From: Osher Doctorow <>
Date: Fri, 6 Sep 2002 12:20:28 -0700

From: Osher Doctorow, Fri. Sept. 6, 2002 11:45AM

I have read about half of J. Schmidthuber's *A computer scientist's view of
life, the universe, and everything,* (1997), and he has interesting ideas
and clarity of presentation, but I have to disagree with him on a number of
places where he uses conditional probability including his section
Generalization and Learning. I hasten to add that I do not view
alternative theories as *wrong* but as competing and that they should almost
all survive for competition, motivation, and also because many of them turn
out to have useful contributions long after they have been regarded as

Schmidthuber (S for short) concludes that generalization is impossible in
general by using a proof based on conditional probability, and similarly he
concludes that the learner's life in general is limited by also a
conditional probability proof.
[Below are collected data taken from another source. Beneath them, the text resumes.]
# Properties predicted by machine learning (not calculations)

Y3ZnN (space group Cmcm), (011) surface by ML-r2SCAN meta-GGA -> specific surface energy 1.15 J m-2
PtSeS (space group #156), S_Se by ML-DD-RSH-CAM (remark: further charges may be stable) -> acceptor ionization energy (−/0) 0.94 eV
CdTe(0001) surface (space group #166) by ML-RPBE -> E_ads of OOH (RPBE) 4.70 eV
La6In2Tc21Sb29(201) surface (space group #12) by ML-BEEF-vdW, on RPBE's structures -> ΔE_OOH* (BEEF-vdW) 2.56 eV
In2Ir4Zn9 (space group #189) by ML-r2SCAN meta-GGA -> ΔH_f -0.19 eV per atom
K3TaS4 (space group Pnma), (001) surface, from the bulk band edges by ML-r²SCAN+rVV10 -> IP 4.81 eV
amorphous Si66Ga24Mo10 oxide by ML-r²SCAN+rVV10 (remark: a learned potential made the glass) -> density 2.94 g/cm³
HgNiO3 (space group #167) by ML-r2SCAN meta-GGA -> estimated energy gap 0.00 eV
Ba3CoNbO7 (space group #41) by ML-r²SCAN+U -> CBM effective mass 0.91 m0
YMo2ZnB2 (space group #194) by ML-r2SCAN meta-GGA (remark: without LO-TO splitting) -> ω_max(Γ) 650 cm-1
a-Al2O3 covered by crystalline NbZrC2 by ML-r2SCAN meta-GGA (remark: a learned potential made the glass) -> ideal work of separation with unrelaxed surfaces 1.32 J m-2
Y5Ta4Fe50Mo6 (space group #71) by ML-r2SCAN meta-GGA -> room-temperature resistivity 74 μΩ cm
Within ML-r2SCAN+rVV10, a (010)-oriented surface of Ag₂ZnSnTe₄ (Pmn2₁) is found to have an ionization potential (IP) of 5.0 eV.

A (210)-oriented surface of CsSnH₃ (Pnma) was studied in ML-r2SCAN, where its ionization potential (IP) equals 4.4 eV.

Estimates, from a fitted model

Thanks — so Sr₃FeSb₂O₉ has an ML-estimated C11 of 203 GPa, right?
Learned estimates of DFT results for real and hypothetical materials (not calculations)

## Sn6Se5S [C2/m]
ML-r2SCAN+rVV10 results
incompressibility K: 55 GPa

## NbTaP [Pnma, #62]
ML-DFT-r2SCAN results
incompressibility K: 227 GPa

## La2AgGa3Pd4 [P-4m2]
ML-DFT-r2SCAN results
incompressibility K: 103 GPa

## Sc3TiO2N2 [R-3m, #166]
ML-DFT-r2SCAN results
incompressibility K: 215 GPa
1. Sc in Co at 600 K: ML-r2SCAN meta-GGA free energy of segregation to grain boundaries -0.8 eV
an ML model of a learned potential predicts that a-Te54As24Ge22 has a mass density ρ_m of 5.20 g/cm^3.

{"compound": "melt-quenched amorphous Ba-doped SiO₂ (21 cation % Ba)", "method": "ML-r2SCAN+rVV10", "remark": "a learned potential made the glass", "Young's modulus [GPa]": 56}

Surrogate-model predictions for materials that may not exist

When MgAl2TeS6 (#15) is calculated with ML-r²SCAN shifted to the HSE06 gap, the optical absorption coefficient for vertical transitions at a wavelength of 589 nm is 0.0 per μm. When Mg3GeSe4 (#31) is calculated with ML-r²SCAN+rVV10 shifted to the HSE06 gap, the optical absorption coefficient for vertical transitions at a wavelength of 589 nm is 0.0 per μm. We ran ML-r²SCAN+U shifted to the HSE06 gap on CaZnCoF6 (#163) and found that its optical absorption coefficient for vertical transitions at a wavelength of 589 nm is 0.0 per μm. When C12H8Se2N4Ag (#14) is calculated with ML-r²SCAN+rVV10 shifted to the HSE06 gap, the optical absorption coefficient for vertical transitions at a wavelength of 589 nm is 0.2 per μm. When Li8Lu2GeO9 (#10) is calculated with ML-r²SCAN shifted to the HSE06 gap, the optical absorption coefficient for vertical transitions at a wavelength of 589 nm is 0.0 per μm. We ran ML-r²SCAN+U shifted to the HSE06 gap on BaMn(SO4)2 (#12) and found that its optical absorption coefficient for vertical transitions at a wavelength of 589 nm is 0.0 per μm. When PdUO4 (#65) is calculated with ML-r²SCAN shifted to the HSE06 gap + SOC, the optical absorption coefficient for vertical transitions at a wavelength of 589 nm is 1.5 per μm. When Gd3AlO6 (#36) is calculated with ML-r²SCAN shifted to the HSE06 gap, the optical absorption coefficient for vertical transitions at a wavelength of 589 nm is 0.0 per μm.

Most readers will undoubtedly stare at this
statement in bewilderment, since as far as they know nothing is wrong with
conditional probability.

They are partly correct and partly wrong. Nothing is wrong with
conditional probability, which is the main tool of the Bayesian school (or
as I abbreviate it, the BCP or Bayesian Conditional Probability-Statistics
school), for Fairly Frequent Events. For Rare Events, something very
strange happens. This was how my wife Marleen and I began our exploration
of Rare Events in 1980. Conditional probability divides two probabilities
and regards that as an indication of the probability of one event *given*
another event, where *given* is used in the sense of *freezing the other
event in place*. Some real analysis experts will argue that this is all
justified by the Radon Derivative of the Lebesgue-Radon-Nikodym theorem(s),
not quite realizing that the proof of those theorems only hold up to
equivalence classes outside sets of measure ZERO. But events of
probability zero are the Rarest Events. Moreover, division of
probabilities blows up even in small (one-sided) neighborhoods of
probability 0 since division by 0 is impossible. Thus, not only can
conditional probability not model events of probability 0, but it cannot
even model events of probability close to 0 (Rare Events).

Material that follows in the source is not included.